Several days ago, I hopped on to the Amazon website to pre-order Arundhuti Roy's new novel upon learning of it on this forum. Vivek Shanbag's novel “Ghachar Ghochar” (translated by Srinath Perur from Kannada) popped up on my Amazon screen, perhaps because I had looked it up after reading a review in The New Yorker some weeks ago. Remembering the positive reviews on an online literary forum I am a member of (Sasialit), I ordered the book. It arrived the next day, and I read it in a few days.
It's an account of a kind of "joint family." The narrator's father loses his job. Upon this, his younger brother starts a business repacking and selling locally in Bangalore spices that were bought in bulk from Kerala. The business is successful, and the uncle (Chikkappa) now supports the family.
The narrator does not need to work, and does not. He spends his days at Coffee House observing people and speaking with Vincent, a waiter, who is a philosopher, psychologist, friend and server.

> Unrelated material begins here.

0.7516], ["O", 0.759, 0.4783, 0.8], ["O", 0.671, 0.5006, 0.9126], ["Lu", 0.8271, 0.0645, 0.7899], ["O", 0.8471, 0.8158, 0.9155], ["O", 0.3115, 0.3114, 0.9068], ["O", 0.3458, 0.9787, 0.7006], ["O", 0.8399, 0.6712, 0.6464], ["O", 0.8266, 0.9777, 0.8755], ["Lu", 0.3861, 0.112, 0.8602], ["O", 0.9858, 0.5124, 0.6423], ["Sc", 0.7837, 0.8569, 0.8402], ["Lu", 0.7285, 0.0941, 0.8632], ["Lu", 0.1921, 0.4205, 0.7891], ["Sc", 0.664, 0.1658, 0.9339], ["O", 0.8452, 0.1828, 0.6459], ["Lu", 0.0004, 0.143, 0.7302], ["Sc", 0.8297, 0.9851, 0.9245], ["O", 0.1517, 0.6363, 0.6918], ["O", 0.6472, 0.1473, 0.7011], ["O", 0.9879, 0.4807, 0.9605], ["O", 0.3216, 0.813, 0.9084], ["O", 0.6761, 0.842, 0.6463], ["O", 0.0495, 0.4727, 0.8113], ["Lu", 0.0378, 0.1354, 0.8655], ["Lu", 0.8602, 0.8495, 0.6731], ["O", 0.6743, 0.8339, 0.9577], ["Sc", 0.8252, 0.4901, 0.9328], ["Sc", 0.9906, 0.3194, 0.9344], ["O", 0.1646, 0.3367, 0.6455], ["O", 0.1348, 0.4799, 0.9085], ["O", 0.9752, 0.5993, 0.8585], ["O", 0.4988, 0.0014, 0.9591]]}, "definitions": "The barrier for holes is the channel's valence edge less the insulator's, and that for electrons is the insulator's conduction edge less the channel's. By our own rule, the glass's valence edge passes over one filled level for every 20 anions, which in oxides usually puts it 0.2 to 0.7 eV under the highest, and with nitrogen can put it further. Its conduction edge passes over up to as many empty levels that are spread over fewer than ten atoms.", "notes_on_the_results": {"known_limit": "Against 12 measured cases on GaN and SiC, ten of this method's conduction edges were within about 0.8 eV, as often high as low. MgO's was about 3 eV too low, and that of an oxide of Al and Ti 1.5 eV too high. So a change in the barrier for electrons between insulators was no better than predicting none. "}, "run_times": ["r²SCAN and HSE06 on the channel's crystal (4 atoms): 11 s on 16 vCPUs (Intel Xeon).", "melt, quench and vibrations of the glass with PET-MAD, 6 runs (105 atoms): 1,645 to 2,265 s each on 4 vCPUs (AMD EPYC).", "r²SCAN relaxation of the glass in the DFT code, 6 runs (105 atoms): 235 to 772 s each on 16 vCPUs (AMD EPYC, Intel Xeon).", "levels of the glass in the DFT code, once with HSE06 and twice with dielectric-dependent PBE0, 6 runs (105 atoms): 438 to 767 s each on 16 vCPUs (AMD EPYC, Intel Xeon).", "melt and quench of the insulator on the channel with PET-MAD, 10 runs (287 atoms): 771 to 1,441 s each on 16 vCPUs (AMD EPYC, Intel Xeon).", "r²SCAN relaxation of the stack in the DFT code, 10 runs (377 atoms): 451 to 711 s each on 16 vCPUs (AMD EPYC, Intel Xeon)."]}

The narrator tells us how the family's sudden new wealth comes to alter how they interact with everyone: neighbors as well as the families with whom the son's and daughter's marriages are arranged. We learned of the early days of his marriage, the day he "discovered the exhilaration of getting married in the traditional way", a lovely romantic account of his wedding and honeymoon.
The bride, “not the meek, obedient sort” gradually gets to know the family, their day-to-day life, and how her husband earns his living. At the end of the story, she is away at her parents’ house.

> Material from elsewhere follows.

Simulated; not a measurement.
{"film": "Mo", "face": "Mo(110)", "precursor": "MoO2Br2", "co_reactants": ["O2", "H2"], "about": "A calculated cycle of thermal atomic layer deposition (ALD), in growth on one face of the film itself, so it says nothing of nucleation on another material. Its values are calculated, and use a measurement only where they say so. The precursor and the process may never have been tried, and volatility wasn't calculated. * marks an adsorbed species, (g) a gas and (s) a solid. Formulas show which atoms are joined, and no multiple bonds.", "caveat": "In rev-vdW-DF2's tests of this slab with Cl, CO and an adatom, a finer k-mesh than the energies' moved an energy of adsorption by up to 0.03 eV (1.5%), a wider cell (where the site was the same) by 0.02 eV (0.8%), and more held layers by 0.02 eV (0.9%), where the percentages are of those energies' mean size.", "series": ["Thermal ALD on Mo(110) with O2 and then H2, in which the metal's precursor changes", "Thermal ALD on Mo(110) from MoO2Br2, in which the co-reactant changes", "Thermal ALD from MoO2Br2 and O2 and then H2, in which the film or its face changes"], "conditions": "MoO2Br2 at 10 Pa for 2 s, then O2 at 100 Pa for 10 s, then H2 at 100 Pa for 10 s, each followed by 5 s in vacuum.", "method": {"slab": "The slab was cut from the crystal at rev-vdW-DF2's lattice (a = 3.149 Å), and is 6.7 Å thick, with its lowest 50% of atoms held.", "dft": "Plane-wave PAW DFT in our DFT code. Each adsorbed fragment and each step was calculated alone on a slab about 11 to 14 Å wide. Learned potentials proposed poses and paths, and rev-vdW-DF2 gave the structures and the adsorbates' harmonic vibrations. r²SCAN+rVV10, optB88-vdW and RPBE are single points on those. optB88-vdW is close kin to rev-vdW-DF2, so their agreement shows little. RPBE has no dispersion, and can leave a molecule unbound on those structures, which acts as a false barrier to its landing, so its kinetics means little for bulky precursors.", "network": "The steps were listed by rule: the loss of each ligand, the scissions of small fragments, chosen transfers of H and of ligands, and the ways to volatile products. A step outside that list may be faster. A metal complex or silane that any of our cycles doses is taken only in the pose in which it lands, even where a step makes it on the face. Some have a form that is lower by 0.2 to about 2 eV, so such a step can be far too slow.", "rates": "Harmonic transition-state theory, on the adsorbates' own modes less a saddle's lowest, with those under 50 cm⁻¹ raised to that, and ideal gases with their full entropy. There's no tunnelling, and equivalent paths count once. Diffusion and a molecule's landing in its adsorbed state are assumed to have no barrier. An atom joins or leaves a solid, with no barrier, as a bare adatom. On a flat face a lone one usually lies well above the solid, so the last ligand may leave more easily at a real step or island. A metal atom can also do so with one of the face's O, as at a kink, and in a further run with one halogen. Either can give etching, which may or may not be real. Where DFT's layers of a compound film's own elements, or of Al or Zn, gather into islands, atoms also pass straight between those and the solids, which can speed etching as well as growth, though a step's values are a lone adatom's. Other atoms first have to leave theirs.", "simulation": "Our own mean-field rate equations, with 15 sites a nm² and nothing fitted to measurements, ran from the clean face until the cycles repeated, or for 20 to 100 cycles. A longer run, or shorter time steps, can change an outcome, even one that isn't marked as still changing. By-products never return, one with a metal, Si or B but no C or H leaves no faster than its vapour pressure in that functional allows (where it isn't also a reactant, and the calculated solids and 100 Pa of O2 can make it up; RPBE's is often many powers of ten above the others', and can give false etching), and the face keeps its structure. In a cycle, residues stay on top and block the face, and a solid that their chemical potentials favour is only noted. The precursor was also run by itself, on the steps that all its cycles on this face share, and once more with its metal's carbides, nitrides, oxides and phosphides free to grow and one atomic layer of the film within reach. Any carbon of its own can also become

The final pages take the form of a conversation among the family members. It is a casual discussion of how people get away with crimes, with examples of some women who were murdered by their husbands. Yet given what we have learned of the choices they have made and what has transpired in the narrator's marriage, the implications for this family are rather chilling.
I am impressed by how much Shanbag conveys with such economy of words. I highly recommend the book!